The American Society of Civil Engineers has estimated the five-year investment need of America's infrastructure to be $2.2 trillion. Public financing can only go part of the way in meeting this overwhelming shortfall; more has to be done to assist transportation agencies in leveraging private capital to meet the need. In the current economic climate, infrastructure investment has become increasingly attractive to investors looking for a long-term and stable return. NCPPP members have reported that $450 billion of private funds have been accumulated in investment vehicles focused on infrastructure. While some of these funds are from overseas, an increasing number of American pension funds, many investing for public sector employees, have begun to explore infrastructure investment. Providing capital for innovative project financing may not result in the high internal rate of return that the securities market once did, but in these troubling economic times, a regular return resulting from an equity investment in a toll facility is a welcomed change.

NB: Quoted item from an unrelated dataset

First-principles data

* Ag$_{8}$Cu in P$\bar{3}$1m, #162, (0001)-oriented surface, 6.9 Å film: DFT (LDA) (remark: doubtful) density of states within about 0.2 eV of the Fermi energy 0.266 states/eV per atom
First-principles data

We ran MS0 on Au substituting for Pd (4-fold site) in Pd2Si (P31m) (1 in 18) (remark: doubtful: it includes the strain energy of another functional's geometry) and found that its energy of substitution is 1.0 eV.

The NCPPP recommends Congress to take advantage of the opportunities that the transportation authorization process provides to review the policies governing federal involvement in supporting the future of our nation's infrastructure. Expanding existing federal programs, including TIFIA, Private Activity Bonds and Urban Congestion Partnerships are actions that Congress could take today to assist States in meeting the current transportation infrastructure need. Providing immediate project credit assistance, through State Infrastructure Banks, would not only work to address the infrastructure maintenance challenge, but also help put more Americas to work. With this expanded interest in partnerships the federal government should also encourage states to establish dedicated PPP teams to provide guidance as public authorities engage the private sector. The federal government must create an environment of innovation in which state and local authorities can development public-private partnerships that are transparent and that protect the public interest. Equally important, these actions provide an environment in which risks can be clearly defined and therefore would promote private sector investment.
Thank you for your consideration - The National Council for Public-Private Partnerships stands ready to assist in building the framework that will lead to greater private sector involvement in addressing our nation's transportation infrastructure crisis. Congress has the opportunity to make positive policy changes to create an environment of partnership to address the challenges facing the infrastructure systems of the United States. In this time of both economic difficultly and pressing infrastructure funding demands, it is essential to the future of the nation, in all aspects, that all available resource be employed to secure America's mobility. Neither the public nor the private sectors alone can provide the infrastructure improvements required for our 21st century economy - partnership is necessary.